The lawsuit against Perplexity highlights ongoing legal battles over AI companies scraping and reproducing copyrighted media content without proper authorization. This case underscores the importance of respecting intellectual property rights in the rapidly evolving AI and search industry, impacting how AI tools source and use data. For consumers, it emphasizes the need for transparency and ethical standards in AI-powered information services.

Key Takeaways

CNN has joined the growing ranks of media companies suing Perplexity for copyright infringement. The cable news network has accused the AI search company of "massive copyright infringement" that includes wrongfully scraping its website and copying more than 17,000 pieces of its content.
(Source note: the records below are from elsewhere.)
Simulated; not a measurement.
{"formula": "C8H4F6N4Zn", "space_group": "P6_4", "property": "effective masses", "method": {"name": "r²SCAN+rVV10 without spin–orbit coupling or phonons, as the bare bands' conductivity masses, averaged over each edge's carriers at 300 K", "program": "The DFT code and BoltzTraP2 26.3.1"}, "notes": ["A carrier's mass is the harmonic mean over directions.", "The distance to the next band is the least at one k-point, among the states within 0.1 eV of the edge.", "A density-of-states mass gives the effective density of states at 300 K, and can lie under the conductivity mass where a band isn't parabolic.", "Values are capped at 50 mₑ. A heavier mass is only rough, and the interpolation's noise can make it far too light.", "The remaining notes are on the crystal's structure and ground state.", "The gap in r²SCAN+rVV10 is typically 20 to 30% too narrow, by our tests."], "caution": "Some of these results are doubtful; see the notes after them.", "structure": {"cell": {"a": 8.375, "c": 13.057}, "sites": [["Zn", "3b", 0.5, 0.5, 0.0009], ["C", "6c", 0.0375, 0.2491, 0.8147], ["C", "6c", 0.1115, 0.8583, 0.5633], ["C", "6c", 0.2413, 0.7226, 0.4908], ["C", "6c", 0.2903, 0.579, 0.465], ["N", "6c", 0.125, 0.4187, 0.7683], ["N", "6c", 0.1314, 0.7063, 0.5691], ["H", "6c", 0.0262, 0.8796, 0.6169], ["H", "6c", 0.0933, 0.8611, 0.7882], ["F", "6c", 0.17, 0.4513, 0.399], ["F", "6c", 0.1958, 0.5427, 0.0872], ["F", "6c", 0.1945, 0.7065, 0.2158]], "relaxed_in": "r²SCAN+rVV10", "starting_structure": "a measured one from the Crystallography Open Database"}, "values": {"electron_mass_mₑ": 13, "electron_masses_by_direction_mₑ": {"in the ab plane": 10, "along c": 28}, "electron_density_of_states_mass_mₑ": 7.8, "effective_density_of_conduction_states_at_300_K_per_cm3": 5.5e+20, "conduction_bottom_at": "Γ", "distance_to_the_next_conduction_band_eV": 0.0, "hole_mass_mₑ": 18, "hole_masses_by_direction_mₑ": {"in the ab plane": 12, "along c": "over 50"}, "hole_density_of_states_mass_mₑ": 15, "effective_density_of_valence_states_at_300_K_per_cm3": 1.5e+21, "valence_top_at": "L", "distance_to_the_next_valence_band_eV": 0.0}, "ground_state": {"method": "r²SCAN+rVV10", "program": "dft", "energy_above_hull_meV_per_atom": 264, "magnetic_order": "none"}, "notes_on_the_results": {"notes": ["Holes, whose edge lies at L: 12.0 mₑ in the ab plane and 3400 along c, with a harmonic mean of 17.9. Their density-of-states mass, with all bands and valleys, is 15.5 mₑ. At the edge's own wavevector, the next band lies 0.06 eV lower. Among the states within 0.1 eV of the edge, that vertical distance falls to zero.", "A check of the slopes at some points suggests that the interpolation makes the holes about 13% too heavy.", "The remaining notes are on the crystal's structure and ground state.", "Its volume ends 8% smaller than in the measured structure from which it began."], "on_the_method": {"known_error": "We have no test on bands as narrow as its electrons' and holes', whose masses depend strongly on the functional, and whose real carriers often hop as small polarons."}}, "run_times": {"this_property": ["r²SCAN+rVV10 single point with band energies, 4 runs (69 atoms, 18 k-points): from 20 s (bands at 15 k-points) to 3.4 min (bands at 320 k-points) on 16 vCPUs (AMD EPYC), summing to 7.3 min.", "BoltzTraP2, band interpolation and Boltzmann transport (69 atoms, 12 bands, 25 irreducible k-points): 4 s on 4 vCPUs (AMD EPYC).", "Together these used 2.0 vCPU-hours."]}}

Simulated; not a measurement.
{"formula": "Ba2Sr3", "space_group": "R-3m", "property": "magnetic moments under pressure", "method": {"name": "r²SCAN, from cells of slightly less and more volume with the shape and atoms relaxed, at 0 K", "program": "dft", "known_error": "In our tests of r²SCAN on three strongly magnetic metals, the net moment's fall with pressure was within 12% of the measured one in two of them, but three times too small in YFe₂, and in 29 crystals whose d ln m/d ln V was 1 or more, another meta-GGA found no magnetic order in half, and typically differed by a factor of two in the rest."}, "caution": "Some of these results are doubtful; see the notes after them.", "values": {"log_moment_slope_with_log_volume": -0.14, "hydrostatic_bulk_modulus_GPa": 10.4}, "structure": {"cell": {"a": 4.407, "c": 54.292}, "sites": [["Ba", "6c", 0, 0, 0.4005], ["Sr", "3a", 0, 0, 0], ["Sr", "6c", 0, 0, 0.199]], "relaxed_in": "r²SCAN", "starting_structure": "a calculated one from the Alexandria database"}, "ground_state": {"method": "r²SCAN", "program": "dft", "energy_above_hull_meV_per_atom": 0, "magnetic_order": "ferrimagnetic"}, "notes_on_the_results": {"notes": ["With 2% less and more volume (steps of 0.02 in ln V), and the shape and atoms relaxed, in the same magnetic order, the pressure changes by +0.21 and −0.20 GPa, which is a bulk modulus of 10.4 GPa. Each 1% of volume changes a by 0.35% and c by 0.31%.", "The integral of the spin density's size, which is 0.67 μB per atom, changes by +0.26% when squeezed and by −0.28% when stretched, so d ln m/d ln V is −0.14. The net moment doesn't change.", "Its elastic constants didn't settle whether the structure is mechanically stable, and these results are for it with its symmetry kept.", "The remaining notes are on the crystal's structure and ground state.", "DFT often gives a metal weak moments that the real one lacks, so this one's may not be real."]}, "run_times": {"this_property": ["r²SCAN relaxation in a fixed cell, 5 runs (5 atoms, 361 k-points, spin-polarised): from 23 s (1 step) to 34 s (2 steps) on 16 vCPUs (AMD EPYC), summing to 2.3 min."]}}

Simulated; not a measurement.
{"formula": "K2Co3S4", "space_group": "Fmmm", "property": "electric field gradients and quadrupole couplings", "method": {"name": "r²SCAN", "program": "dft", "known_error": "In our tests on 74 crystals, none a known magnet or with a U, 83 quadrupole couplings lay typically 10% from the measured ones, but small ones can be far off, and in four salts with nearly degenerate d orbitals Fe's Mössbauer splittings were mostly 1.6 to 3 times too large."}, "notes": ["The gradients are for atoms at rest. Vzz is the tensor's principal value of largest size. A coupling is the size of eQVzz/h, for the isotope's tabulated quadrupole moment Q (Stone, IAEA, INDC(NDS)-0833, 2021). A site's number counts its element's sites in the structure's order.", "The gradients are those of the magnetic state, whose order, uneven filling of the orbitals or slight distortion can give a site a gradient or an asymmetry that the structure's symmetry forbids. Where it makes a site's atoms differ, the largest is given. An NQR line leaves out the hyperfine field of that order, which would split it.", "The remaining notes are on the crystal's structure and ground state.", "r²SCAN can choose the wrong magnetic order, or give one to a crystal that really has none."], "caution": "The crystal's structure or ground state is in some doubt; see the notes after the results.", "structure": {"cell": {"a": 5.678, "b": 9.705, "c": 13.4}, "sites": [["K", "8i", 0, 0, 0.3411], ["Co", "4a", 0, 0, 0], ["Co", "8e", 0.25, 0.25, 0], ["S", "16m", 0, 0.1668, 0.11]], "relaxed_in": "r²SCAN", "starting_structure": "a calculated one from the Alexandria database"}, "values": {"sites": {"K": {"Vzz_1e21_V_per_m2": -1.1, "asymmetry": 0.08, "isotope": "39K", "quadrupole_coupling_size_MHz": 1.61, "highest_NQR_line_MHz": 0.805}, "Co1": {"Vzz_1e21_V_per_m2": 6.46, "asymmetry": 0.6, "Vzz_axis": "along b", "isotope": "59Co", "quadrupole_coupling_size_MHz": 65.6, "highest_NQR_line_MHz": 13.5}, "Co2": {"Vzz_1e21_V_per_m2": 7.19, "asymmetry": 0.36, "Vzz_axis": "at 42° to its shortest bond (to S)", "isotope": "59Co", "quadrupole_coupling_size_MHz": 73.0, "highest_NQR_line_MHz": 15.4}, "S": {"Vzz_1e21_V_per_m2": -4.29, "asymmetry": 0.09, "isotope": "33S", "quadrupole_coupling_size_MHz": 7.21, "highest_NQR_line_MHz": 3.61}}}, "ground_state": {"method": "r²SCAN", "program": "dft", "energy_above_hull_meV_per_atom": 28, "magnetic_order": "ferromagnetic", "kind_of_order_is_decided_in_this_method": false}, "notes_on_the_results": {"notes": ["By Löwdin's projections, Co1's d orbitals hold 7.85 electrons, and dxy + dx²−y² − (dxz + dyz)/2 − dz² is +0.47, with z along the axis of Vzz; Co2's d orbitals hold 7.85 electrons, and dxy + dx²−y² − (dxz + dyz)/2 − dz² is +0.48, with z along the axis of Vzz. These counts move charge from anions to cations, so they compare only between sites with like neighbours, and to about 0.03 electron. A positive imbalance makes Vzz more positive, but uneven p orbitals, which aren't counted, often outweigh it.", "The remaining notes are on the crystal's structure and ground state.", "The crystal lies 28 meV per atom above another structure of this formula, one built by analogy with a form of K₂Mn₃S₄, in space group P2/c.", "The magnetic order is undecided, since the lowest states are too close to rank with confidence.", "The gap depends on the order: in r²SCAN and on the same k-points, another state, with opposed spins and no net moment, has a gap that is 0.14 eV wider.", "Without a U, the gap in r²SCAN of a compound with moments on an open d shell can be several times too narrow."]}, "run_times": {"this_property": ["r²SCAN single point with electric field gradients (9 atoms, 240 k-points, spin-polarised): 58 s on 4 vCPUs (Intel Xeon).", "r²SCAN single point (9 atoms, 240 k-points, spin-polarised): 71 s on 4 vCPUs (Intel Xeon).", "Together these used 8.6 vCPU-minutes."]}}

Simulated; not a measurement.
{"formula": "ZrNi4Zn3", "space_group": "Pmma", "property": "plasma frequency and Fermi velocity", "method": {"name": "r²SCAN", "program": "The DFT code and BoltzTraP2 26.3.1", "known_error": "In our tests on 28 metals, its plasma frequencies missed the measured ones by 13% in the median and were mostly too high, most of all in the magnets Fe and FeSn, at 1.7 and 2.6 times the measured."}, "notes": ["BoltzTraP2 interpolated the bands from 448 irreducible k-points. The sums over the Fermi surface are at 300 K, without spin–orbit coupling. The plasma frequency is Drude's, unscreened. All electrons are taken to have one mean free path λ, which isn't calculated. Correlations that make electrons heavier are left out."], "structure": {"cell": {"a": 8.425, "b": 5.568, "c": 4.35}, "sites": [["Zr", "2a", 0, 0, 0], ["Ni", "4h", 0, 0.2671, 0.5], ["Ni", "4k", 0.25, 0.2742, 0.1013], ["Zn", "2b", 0, 0.5, 0], ["Zn", "2e", 0.25, 0, 0.5508], ["Zn", "2f", 0.25, 0.5, 0.5979]], "relaxed_in": "r²SCAN", "starting_structure": "a guess, made by putting other elements into a known structure and scaling its cell"}, "values": {"plasma_frequency_eV": 3.34, "rms_fermi_velocity_1e5_m_per_s": 4.05, "resistivity_times_mean_free_path_1e-16_ohm_m2": 19.5, "lowest_plasma_frequency_eV": 2.04, "highest_plasma_frequency_eV": 3.84, "resistivity_times_mean_free_path_along_best_axis_1e-16_ohm_m2": 15.3, "resistivity_times_mean_free_path_along_worst_axis_1e-16_ohm_m2": 42.1}, "ground_state": {"method": "r²SCAN", "program": "dft", "energy_above_hull_meV_per_atom": 51, "magnetic_order": "none"}, "notes_on_the_results": {"notes": ["The plasma frequency is 3.84 eV along a, 3.81 along c and 2.04 along b, with a root mean square of 3.34. On their own k-mesh, these sums have 0.33 states per eV and atom at the Fermi level.", "The resistivity times λ is 15.3 × 10⁻¹⁶ Ω m² along c, 15.4 along a and 42.1 along b, with a harmonic mean of 19.5."]}, "run_times": {"this_property": ["r²SCAN single point with band energies, 5 runs (16 atoms, 240 k-points): from 9 s (bands at 72 k-points) to 55 s (bands at 320 k-points) on 16 vCPUs, summing to 2.8 min.", "BoltzTraP2, band interpolation and Boltzmann transport, 3 runs (16 atoms, 8 bands): from 3 s (72 irreducible k-points) to 4 s (448 irreducible k-points) on 4 vCPUs (AMD EPYC), summing to 10 s.", "Together these used 45 vCPU-minutes."]}}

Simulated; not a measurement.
{"formula": "Pb(OH)I", "space_group": "Pnma", "property": "effective masses", "method": {"name": "r²SCAN without spin–orbit coupling or phonons, as the bare bands' conductivity masses, averaged over each edge's carriers at 300 K", "program": "The DFT code and BoltzTraP2 26.3.1", "known_error": "Without spin–orbit coupling, masses in compounds of Tl, Pb, Bi, Po or At can be far off, and in our tests on two lead chalcogenides were about four times the measured ones or more."}, "notes": ["A carrier's mass is the harmonic mean over directions.", "The distance to the next band is the least at one k-point, among the states within 0.1 eV of the edge.", "Spin–orbit coupling on its heavy atoms can change the masses markedly.", "Coordinates of k are in the reciprocal axes of the conventional cell.", "The remaining notes are on the crystal's structure and ground state.", "The gap in r²SCAN is typically 20 to 30% too narrow, by our tests.", "With spin–orbit coupling a gap in r²SCAN is usually too narrow, so it needn't be nearer the real one than the gap without."], "values": {"electron_mass_mₑ": 0.66, "electron_masses_by_direction_mₑ": {"along b": 0.38, "along a": 0.63, "along c": 2.8}, "electron_density_of_states_mass_mₑ": 1.3, "effective_density_of_conduction_states_at_300_K_per_cm3": 3.8e+19, "conduction_bottom_at": "near k = (0.33, 0, 0)", "distance_to_the_next_conduction_band_eV": 0.0, "hole_mass_mₑ": 1.3, "hole_masses_by_direction_mₑ": {"along b": 0.6, "along a": 2.5, "along c": 5.4}, "hole_density_of_states_mass_mₑ": 2.7, "effective_density_of_valence_states_at_300_K_per_cm3": 1.1e+20, "valence_top_at": "Γ", "distance_to_the_next_valence_band_eV": 0.0}, "structure": {"cell": {"a": 7.913, "b": 4.233, "c": 10.558}, "sites": [["Pb", "4c", 0.1803, 0.25, 0.0794], ["O", "4c", 0.3858, 0.25, 0.4656], ["H", "4c", 0.3145, 0.25, 0.3911], ["I", "4c", 0.4483, 0.25, 0.819]], "relaxed_in": "r²SCAN", "starting_structure": "a calculated one from the Materials Project"}, "ground_state": {"method": "r²SCAN", "program": "dft", "energy_above_hull_meV_per_atom": 0, "magnetic_order": "none"}, "run_times": {"this_property": ["r²SCAN single point with band energies, 6 runs (16 atoms, 36 k-points): from 7 s (bands at 36 k-points) to 24 s (bands at 320 k-points) on 16 vCPUs (AMD EPYC), summing to 1.8 min.", "r²SCAN single point with band energies (16 atoms, 36 k-points, bands at 1 k-point): 8 s on 4 vCPUs (AMD EPYC).", "BoltzTraP2, band interpolation and Boltzmann transport (16 atoms, 10 bands, 709 irreducible k-points): 24 s on 4 vCPUs (AMD EPYC).", "Together these used 30 vCPU-minutes."]}}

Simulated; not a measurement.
{"formula": "V3Rh5", "space_group": "Amm2", "property": "a calculation that gave no result", "of": {"calculation": "magnetocrystalline anisotropy", "settings": {"functional": "r2SCAN", "self-consistent": false}}, "method": {"name": "magnetocrystalline anisotropy, for the crystal as relaxed in r²SCAN", "program": "dft"}, "notes": ["The remaining notes are on the crystal's structure and ground state.", "r²SCAN can give a metal moments that are too large, or that the real one lacks, and can choose the wrong order."], "structure": {"cell": {"a": 4.29, "b": 5.413, "c": 9.286}, "sites": [["V", "2a", 0, 0, 0], ["V", "2a", 0, 0, 0.4951], ["V", "2b", 0.5, 0, 0.6715], ["Rh", "2b", 0.5, 0, 0.1661], ["Rh", "4d", 0, 0.2499, 0.2421], ["Rh", "4e", 0.5, 0.2481, 0.9199]], "relaxed_in": "r²SCAN", "starting_structure": "a calculated one from the Materials Project"}, "ground_state": {"method": "r²SCAN", "program": "dft", "energy_above_hull_meV_per_atom": 18, "magnetic_order": "antiferromagnetic"}, "notes_on_the_results": {"notes": ["The anisotropy is not settled, since the spins' response to spin–orbit coupling comes out unstable. An unstable response may be the method's fault, or the calculated collinear order may be no minimum."]}, "run_times": {"this_calculation": ["r²SCAN single point with force-theorem magnetic anisotropy, stopped by an error, 3 runs (16 atoms, 196 k-points, spin-polarised): 2.6 to 4.5 min each on 16 vCPUs (AMD EPYC), summing to 10 min."]}}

The lawsuit, which was filed Thursday, claims that the AI company "unlawfully crawls, scrapes, copies, and distributes CNN's content from CNN Digital Platforms and third-party platforms." It also accuses the AI tools of reproducing "verbatim copies" of its articles, including paywalled stories, in query responses to users. Perplexity's AI tools allegedly have incorrectly attributed "hallucinated" content to CNN, which the company says in the suit violates its trademark.

"CNN's lawsuit stands for the proposition that Perplexity, a company valued at tens of billions of dollars, should not be able to steal from entities that create the original content Perplexity exploits," a CNN spokesperson said in a statement to the outlet. "The public rely on high quality news journalism reported by human beings to understand their world, which is frequently dangerous and expensive to produce. Commercial operators can and must pay to make use of it."

CNN is far from the first media company to sue Perplexity for scraping content without permission. The New York Times, Chicago Tribune, Reddit, Merriam-Webster, Encyclopedia Britannica and Nikkei have also filed lawsuits against the company. "You can't copyright facts," Perplexity's Chief Communications Officer Jesse Dwyer said in a statement to CNN.

Interestingly, it seems that Perplexity was at one point trying to strike a deal with CNN that would have allowed it to use some of the network's content. According to the lawsuit, the two companies were in negotiations last year that would have made paywalled CNN content available to Perplexity's paid subscribers. The deal ultimately fell through, but Perplexity continued to use CNN's name and content in its products despite warnings from the TV network's legal team. Perplexity never responded, the lawsuit says.